CloudServices/Sync/FxSync/Syncorro
< CloudServices | Sync | FxSync
Socorro + Sync = Syncorro \o/
Goals
- Gather statistics on errors (to help with prioritization)
- Be able to correlate errors with maintenance windows, user profiles, etc.
- Simplify error reporting for users who file bugs or SUMO articles
- Detect the "long tail" of problems that are never filed
Features
- Each submitted report should be represented by a URL or at least an opaque token (e.g. UUID)
- Ability to query according to application, Sync, and error specific metadata
- Fulltext search over submitted log data
- Ability to return instructions to client upon report submission (e.g. throttling, recovery, support messages for the user, etc.)
Client UX
Submitting an error report
- When there's a Sync error, the usual error bar is shown (except we're not showing the dreadful Unknown Error message):
------------------------------------------------------------------------ | We're sorry, Sync encountered an error [Details /\] (X)| ------------------------------------------------------------------------
- Clicking on the Details button slides out the Details drawer with a high-level explanation of the details of the error:
------------------------------------------------------------------------ | We're sorry, Sync encountered an error [Details \/] (X)| ------------------------------------------------------------------------ | There was a problem saving the "bla bla bla" bookmark to your | | computer. Other data is not affected. | | | | To help us improve Sync and prevent errors like this in the future, | | please submit this report. Your personal data will not be submitted. | | | | [ ] Automatically submit reports in the future. | | | | [Submit report] | ------------------------------------------------------------------------
- Clicking the X button on the right will dismiss the bar (including the drawer if it's visible).
------------------------------------------------------------------------ | We're sorry, Sync encountered an error [Details \/] (X)| ------------------------------------------------------------------------ | There was a problem saving the "bla bla bla" bookmark to your | | computer. Other data is not affected. | | | | To help us improve Sync and prevent errors like this in the future, | | please submit this report. Your personal data will not be submitted. | | | | [ ] Automatically submit reports in the future. | | | | Submitting report... ( ) | <--- this is a throbber ------------------------------------------------------------------------
- If the Syncorro server finds a suitable support page, the drawer will change to this:
------------------------------------------------------------------------ | We're sorry, Sync encountered an error [Details \/] (X)| ------------------------------------------------------------------------ | Good news!
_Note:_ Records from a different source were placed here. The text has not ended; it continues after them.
Computed values

compound, symmetry, system, functional, remark, result
orthorhombic CoNbGe, Pnma, -, N12, -, DOS near E_F (about ±0.4 eV) 0.639 states/eV per atom
orthorhombic CoGe2 (cobalt digermanide), Cmce, [100] axis strained uniaxially by -1%, DFT-r2SCAN, -, DOS near E_F (about ±0.4 eV) 0.392 states/eV per atom; E_strain 0.951 meV per atom; uniaxial stress (tension positive) -2.097 GPa
orthorhombic Y4BSeS2, Cmmm, -, DFT-PBEsol, -, DOS near E_F (about ±0.4 eV) 0.300 states/eV per atom
WRh, Pmma, -, DFT-HSE06, -, DOS near E_F (about ±0.4 eV) 0.417 states/eV per atom; Hill-averaged shear modulus G_H 173.1 GPa; Hill-averaged Young's modulus 442.2 GPa; Poisson's ratio (Voigt–Reuss–Hill average) 0.277; v_L (polycrystal) 5.838 km s⁻¹; isotropic aggregate V_S 3.241 km s⁻¹
trigonal Sn6CuAu3Ni2, P-31m, +0.5% isotropic strain within the (0001) plane, DFT-r2SCAN, "doubtful: the average over energy may be far from the value at the Fermi level itself, and can even change the other way", DOS near E_F (about ±0.4 eV) 0.389 states/eV per atom
MnRu5Sn6, C2/m, -, DFT-r2SCAN, -, DOS near E_F (about ±0.4 eV) 0.620 states/eV per atom; degree of spin polarisation around E_F -21.10 %; Hill-averaged shear modulus G_H 65.85 GPa; Hill-averaged Young's modulus 170.8 GPa; largest local spin magnetic moment μ_spin 3.772 μB; Poisson's ratio (Voigt–Reuss–Hill average) 0.297
hexagonal BiIn2Ni3, P6/mmm, P6/mmm atomic arrangement with 33% mixed pairs, DFT (LDA), doubtful: a label or description may not fit the structure that was computed, DOS near E_F (about ±0.4 eV) 0.507 states/eV per atom
Ni2Pd2Au3In2, P1, Cm order, DFT-PBEsol, -, DOS near E_F (about ±0.4 eV) 0.561 states/eV per atom
triclinic GaBiAg2Se4, P-1, C2/m ordered phase, DFT-PBEsol, -, DOS near E_F (about ±0.4 eV) 0.264 states/eV per atom
orthorhombic GaCd3Zr2, Fmmm, -, TASK, -, DOS near E_F (about ±0.4 eV) 0.474 states/eV per atom
tetragonal TlMoOF2, P4/mmm, Pmmm ordered phase, BLYP, -, DOS near E_F (about ±0.4 eV) 0.560 states/eV per atom
rhombohedral Co9WVTi, R3m, -2.4% isotropic strain within the (11-20) plane, DFT-PBEsol, -, DOS near E_F (about ±0.4 eV) 1.072 states/eV per atom; E_strain 21.71 meV per atom; mean in-plane stress σ_∥ (positive = tensile) -13.61 GPa
Y6P3As2Bi, C2/m, -, DFT-r2SCAN, -, DOS near E_F (about ±0.4 eV) 0.106 states/eV per atom
monoclinic CrMoSb4, Cm, "(001)-plane biaxial strain: +2.4%, cell clamped out of plane", DFT-PBEsol, -, DOS near E_F (about ±0.4 eV) 0.547 states/eV per atom; largest local spin magnetic moment μ_spin 2.179 μB; E_strain 14.86 meV per atom; mean in-plane stress σ_∥ (positive = tensile) 4.537 GPa
Zr2Re2STe7, P3m1, -, DFT-HSE06, -, DOS near E_F (about ±0.4 eV) 0.385 states/eV per atom
Pd3AuIn5Sn3, Cm, -, DFT-HSE06, -, DOS near E_F (about ±0.4 eV) 0.301 states/eV per atom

{"formula": "Cs2BrI", "sg": "P4/mmm", "xc": "MACE-MPA-0 (machine-learned potential)", "volume [Å³/atom]": 46}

Task: estimate the optB88-vdW result for B₂BaGeO₆ (R3̄).
Answer: calculated widest DOS gap near the Fermi level E_F 4.273 eV and calculated energy separation between the highest filled and lowest empty states 4.273 eV

Q: What does r2SCAN give for a neutral interstitial O atom (Oᵢ) in As₃NbP₃Ta₅ (P3m1) (36 atoms per supercell)?
A: The max. displacement of host atoms is 0.118 angstrom.

Q: What does MACE-MPA-0 (machine-learned potential) give for CaGa₃Mg (I4̄m2)?
A: The lowest zone-centre optic mode frequency (negative when imaginary) is 70.07 cm⁻¹.

Task: estimate the r2SCAN result for the (112̄0) surface of CoIr₃ (R3̄m) (slab thickness = 8.0 Å).
Answer: magnetic moment per atom 0.62 μB per atom

Q: What does PBEsol give for ordered W₁.₅Mo₁.₅Pt (P4̄m2)?
A: The DOS within ~0.4 eV of E_F is 0.794 states/eV per atom.

Q: What does DD-r2SCANH give for a neutral S vacancy (VS) (site 4 of 4) in Cd₂MgS₂Se (Cm) (36 atoms per supercell)?
A: The calculated widest DOS gap near the Fermi level E_F is 2.968 eV and the calculated energy separation between the highest filled and lowest empty states is 2.968 eV.

Task: estimate the optB88-vdW result for an In-on-Mg substitution (InMg) in AlMgPt₂ (I4/mmm) (substitution level 1/8).
Answer: DOS within ~0.4 eV of E_F 0.331 states/eV per atom

Task: estimate the r2SCAN result for a Sr-on-La substitution (SrLa) in CsLa₂O₄Rb (P6̄m2) (substitution level 1/8).
Answer: calculated widest DOS gap near the Fermi level E_F 3.452 eV and calculated energy separation between the highest filled and lowest empty states 0.000 eV

Task: estimate the HSE06 result for a neutral I vacancy (VI) (site 1 of 3) in a sheet of HgI₂ (24-atom simulation cell, Hg-rich chemical potentials) (remark: doubtful: it includes the strain energy of another functional's geometry).
Answer: energy of formation 1.48 eV

Task: estimate the optB86b-vdW result for AgCuHf₂Mg₂Zn₂ (P4̄m2) (remark: doubtful).
Answer: DOS within ~0.4 eV of E_F 0.376 states/eV per atom

Task: estimate the GW (G0W0@HSE06) result for a neutral Al-on-In antisite defect (AlIn) (site 1 of 2) in Al₃GaIn₂P₆ (C2) (36 atoms per supercell).
Answer: calculated widest DOS gap near the Fermi level E_F 2.153 eV and calculated energy separation between the highest filled and lowest empty states 2.153 eV

Q: What does LDA give for CN₄Y₅ (R3̄m)?
A: The DOS within ~0.4 eV of E_F is 0.256 states/eV per atom.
First-principles data

r²SCAN run on ZnCd₃S₃Se (Cm, #8), Ga substitutional on Zn (Ga(Zn)), 1 in 4 finished: cell length a = 15.25 Å, lattice constant b = 4.139 Å, cell length c = 7.135 Å, mean dopant-site bond length (CN = 4) = 2.462 Å, per-atom volume change ΔV/V_0 = 1.122 %
vdW-DF2 run on Ti4InSiC2 (P-6m2), (11-20) surface, 6.1 Å film finished: average DOS within approximately ±0.2 eV of the Fermi level = 0.802 states/eV per atom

We analyzed the report and found a possible solution to | | the problem you're seeing. | | | | _View_support_page_ | ------------------------------------------------------------------------
Looking up error reports
- Make about:sync-log look like about:crashes
Client Implementation
Note: This is only a draft that is being fleshed out.
- Using Metric's Elastic Search system (also used for AMO stats and Socorro) at data.mozilla.org
- On error, Sync POSTs a payload to data.mozilla.org:
PUT /XXX HTTP/1.1 Content-Type: application/json
{ id: "{UUID}", app: { product: "{UUID}", version: "8.0a1", buildID: "...", locale: "en_US", addons: ["{UUID}", "{UUID}", "{UUID}", ...] }, sync: { version: "1.10", account: "eisklclxuauemrjghidis", cluster: "https://phx-sync091.services.mozilla.com/", engines: ["bookmarks", "history", ...], numClients: 2, mobileClients: true }, error: { engine: "bookmarks", result: 489294595, // the error constant if applicable }, log: "..." }
- Under normal conditions, the server returns HTTP 200 OK with optional hints for the client concerning throttling and help for the user:
HTTP/1.1 200 OK Content-Type: application/json
{ throttle: 10, // only submit every 10th error infoURL: "http://support.mozilla.com/..." }
- Server can also return other status codes to indicate that the data wasn't accepted.
- 500 Server Error
- XXX throttled, try again later
- XXX invalid data
Dashboard implementation
XXX TODO
Questions
- Should this be
- always on and not configurable, or
- ask after every error (with the option to remember the user's choice for future incidents),
- off by default and opt in, or
- on by default and opt out?
- Will this service require ToS changes?
- What do we do with custom server users?
- What do we do when user has Trace logging enabled?